People v. Meyers
Before: Pullen
PULLEN, P. J.
This is an appeal taken by the defendants from a judgment of conviction of robbery in the first degree, and from the order denying a new trial.
The complaining witness, H. Braun, was the proprietor of a liquor store in Sacramento. About 10:30 o’clock on the night of June 30, 1938, it is charged that defendant Laeeombe entered the store with a gun in his hand and pointed it at the complaining witness, compelled him, and later a customer who came into the store, to raise their hands, and while in that position, defendant Meyers entered and took the money from the cash register and also from the person of the complaining witness, amounting in all to approximately $200, and then escaped. Some time thereafter, both Laeeombe and Meyers were apprehended in Denver, Colorado, and returned to Sacramento, where they signed a joint statement admitting the foregoing facts.
In the information filed against these men it is therein charged:
“ . . .
did then and there wilfully and unlawfully and feloniously and forcibly take from the possession and immediate presence of H. Braun, the sum of approximately $210.00 . . . , which said taking was then and there without the consent and against the will of said Braun, and was then and there accomplished by means of force used upon and against the said PI. Braun, and by then and there putting the said H. Braun in fear, ...”

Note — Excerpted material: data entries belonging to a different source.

{"formula": "HfZrS3Se", "sg": "C2/m", "xc": "MACE-MPA-0+D3(BJ) (machine-learned potential)", "lowest ω_opt(Γ) (< 0 if imaginary) [cm^-1]": 24.57}
{"formula": "Hf₆Sn₂Ge", "sg": "No. 189", "xc": "DFT-PBEsol", "lowest ω_opt(Γ) (< 0 if imaginary) [cm^-1]": 80.51}
{"formula": "Ca₂AlSi", "sg": "No. 38", "xc": "DFT (LDA)", "lowest ω_opt(Γ) (< 0 if imaginary) [cm^-1]": 152.5}
{"formula": "SrPbSe₂", "sg": "No. 123", "xc": "DFT-PBEsol", "lowest ω_opt(Γ) (< 0 if imaginary) [cm^-1]": 39.06}
{"formula": "Ni2InTe", "sg": "Pbcm", "xc": "PET-OMat-S (machine-learned potential)", "lowest ω_opt(Γ) (< 0 if imaginary) [cm^-1]": 66.02}
{"formula": "TaV₂Fe₃", "sg": "No. 123", "xc": "PET-OMat-S (machine-learned potential)", "lowest ω_opt(Γ) (< 0 if imaginary) [cm^-1]": 91.87}
{"formula": "Ra₂TeF₂", "sg": "No. 139", "xc": "PET-MAD-S 1.6 (machine-learned potential)", "lowest ω_opt(Γ) (< 0 if imaginary) [cm^-1]": 49.10}
{"formula": "RbNa₄I₅", "sg": "No. 12", "xc": "DFT-PBEsol", "lowest ω_opt(Γ) (< 0 if imaginary) [cm^-1]": 33.13}
{"formula": "D022 WNi₃", "xc": "MACE-MPA-0 (machine-learned potential)", "lowest ω_opt(Γ) (< 0 if imaginary) [cm^-1]": 143.3}
{"formula": "Co₂PtTe₆", "sg": "No. 162", "xc": "PET-OMat-S (machine-learned potential)", "lowest ω_opt(Γ) (< 0 if imaginary) [cm^-1]": 74.46}
{"formula": "Au₂Sn₂Sb", "sg": "No. 36", "xc": "PET-OMAD-S (machine-learned potential)", "lowest ω_opt(Γ) (< 0 if imaginary) [cm^-1]": 24.84}
{"formula": "La₃Bi₂Te", "sg": "No. 71", "xc": "DFT-PBEsol", "lowest ω_opt(Γ) (< 0 if imaginary) [cm^-1]": 48.83}
{"formula": "CsSrSbBr₆", "sg": "No. 149", "xc": "PET-MAD-S 1.6 (machine-learned potential)", "lowest ω_opt(Γ) (< 0 if imaginary) [cm^-1]": 15.56}
{"formula": "TaCoNi₂", "sg": "No. 119", "xc": "DFT-PBEsol", "lowest ω_opt(Γ) (< 0 if imaginary) [cm^-1]": 162.6}
{"formula": "MgBrAt", "sg": "No. 12", "xc": "PET-MAD-S 1.6+D3(BJ) (machine-learned potential)", "lowest ω_opt(Γ) (< 0 if imaginary) [cm^-1]": 44.69}
{"formula": "Ta₄VMn₅", "sg": "No. 123", "xc": "PET-OMat-S (machine-learned potential)", "lowest ω_opt(Γ) (< 0 if imaginary) [cm^-1]": 50.02}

Simulation summary

Ni4Sb4Ti2Zr [I-42m]; r2SCAN (remark: doubtful); directionally averaged hole effective mass (harmonic mean) 0.828 m_e
Ag2Fr2Te4Ti [C222]; PBEsol (remark: doubtful); directionally averaged hole effective mass (harmonic mean) 0.715 m_e
BaSnPbO3 [Cc]; r2SCAN; directionally averaged hole effective mass (harmonic mean) 0.878 m_e; highest phonon frequency at q = 0 for the cell used in the calculation 590.8 cm^-1; alloy formation enthalpy from the C2/c parent compounds BaSn2O3 and BaPb2O3 -10.73 meV/atom
BaAu2SnSe4 [I222]; r2SCAN; directionally averaged hole effective mass (harmonic mean) 0.559 m_e
BaSrAlTaO6 [F-43m]; TASK (remark: doubtful); directionally averaged hole effective mass (harmonic mean) 1.203 m_e
Rb2CaCl4 [I4/mmm]; v2-sregTM; directionally averaged hole effective mass (harmonic mean) 2.663 m_e
magnesium metasilicate [R32]; BLYP; directionally averaged hole effective mass (harmonic mean) 2.977 m_e
Ba2CdF6 [Immm]; PBEsol (remark: doubtful); directionally averaged hole effective mass (harmonic mean) 4.543 m_e
GeHfO8Pb2 [Imm2]; LDA (remark: doubtful: the gap is so narrow that the bands may be inverted); directionally averaged hole effective mass (harmonic mean) 1.614 m_e
Cs2CaClI3 [Immm]; MS2 (remark: doubtful); directionally averaged hole effective mass (harmonic mean) 1.672 m_e
K3Tl2InI6 [Cm]; WC; directionally averaged hole effective mass (harmonic mean) 1.397 m_e; alloy formation enthalpy from the R3m parent compounds KTlI2 and KInI2 -0.027 meV/atom
AgBr4H2Rb [I222]; mTASK (remark: doubtful); directionally averaged hole effective mass (harmonic mean) 3.019 m_e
Simulation summary

[PET-OMat-S (machine-learned potential)] tetragonal Co8SiN [P-42m]: formation energy = 0.30 eV per atom
[LDA] ZrTi4N5 [R-3m], +0.8% biaxial strain in the (0001) plane: strain normal to the (0001) plane = -0.622 %
[PET-MAD-S 1.6 (machine-learned potential)] Ta4Nb4As3P5 [Pm]: shear modulus (Hill average) = 99.17 GPa, Young's modulus (Hill average) = 248.3 GPa
[PBEsol] Sr2PtTeO6 [I4/m], at 4 GPa: volume = 13.5 Å³ per atom
[PBE] NiMnSb [I-4m2] (remark: not the ground state): volume = 17.4 Å³ per atom [experimental value: NiMnSb (F-43m): volume = 17.23 Å³/atom (diffraction)]
[SevenNet-0 (machine-learned potential)] tetragonal Mg4GeSiO8 [I-4]: formation energy = -2.57 eV per atom
[revPBE] VN [P63mc]: formation energy = -0.89 eV per atom [experimental value: VN (Fm-3m): formation enthalpy = -217.2 kJ/mol (298 K)]
[PET-OMAD-S (machine-learned potential)] trigonal CdZn2Mg3S3Se3 [P31m], -1.2% [0001] uniaxial strain: volume = 23.3 Å³ per atom
[AM05] LiPb2O6I [Fm-3m], +3% biaxial strain in the (111) plane: mean electron effective mass = 0.88 electron masses
[PBEsol] rhombohedral SnPb4Se5 [R-3m], +0.5% isotropic strain within the (0001) plane: lattice constant a = 4.314 Å, lattice constant c = 52.33 Å, density = 7.928 g/cm³, mean distance to the nearest neighbour = 3.034 Å, shortest distance from Se to its first shell of neighbours = 2.994 Å, longest distance from Se to its first shell of neighbours = 3.057 Å
[PBE0@PBE] Y2GaAl3N6 [Cm]: calculated smallest direct gap = 4.394 eV
[WC] tetragonal Sc2YLaO6 [P4/mmm] (remark: doubtful: it includes the strain energy of another functional's geometry): formation energy = -3.29 eV per atom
First-principles data

Crystal & Space group & measured & Functional & Remark & Bulk modulus [GPa] \\
\hline
Cr6FeNi & Pm-3 & - & SevenNet-l3i5 (machine-learned potential) & - & 237 \\
I2SbSe16Ta3 & F222, orthorhombic & - & PET-OMat-S (machine-learned potential) & - & 15 \\
BeTe & F-43m & bulk modulus = 66.8 GPa (zinc blende (B3), powder, 300 K) & PBE & doubtful & 138 \\
ordered Bi2Se1.5Te1.5 & Pm, monoclinic & - & MACE-MPA-0+D3(BJ) (machine-learned potential) & - & 30 \\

First-principles data

Y₃Pd₂Sn₇ (space group R3̄m) was studied in BLYP, where its density of states within about 0.4 eV of the Fermi level equals 0.606 states/eV per atom.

[r2SCAN+rVV10] Rb₄SrCl₆ (R3̄c): total magnetic moment per atom = 0.00 μB per atom
[r2SCAN] TmNi₄As₂ (P4₂/mnm) (remark: 4f moments left out): total magnetic moment per atom = 0.00 μB per atom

Upon this appeal it is urged by appellants that this information is insufficient in that it does not contain the specific charge that either of these defendants were armed with a deadly weapon. They contend that this is a violation
[517]
of section 969c of the Penal Code, which provides that “Whenever a defendant is armed with a firearm . . . , under such circumstances as to bring said defendant within the operation of subdivision 2 of section 1168 of the Penal Code . . . , the fact that the defendant was so armed shall be charged in the . . . information. . . . This charge shall be added to and be a part of the count of the . . . information . . . which charge the offense. ...” Upon this omission these appellants contend they were found guilty of a crime, i. e., robbery of the first degree, which was not charged in the information. In this they are in error.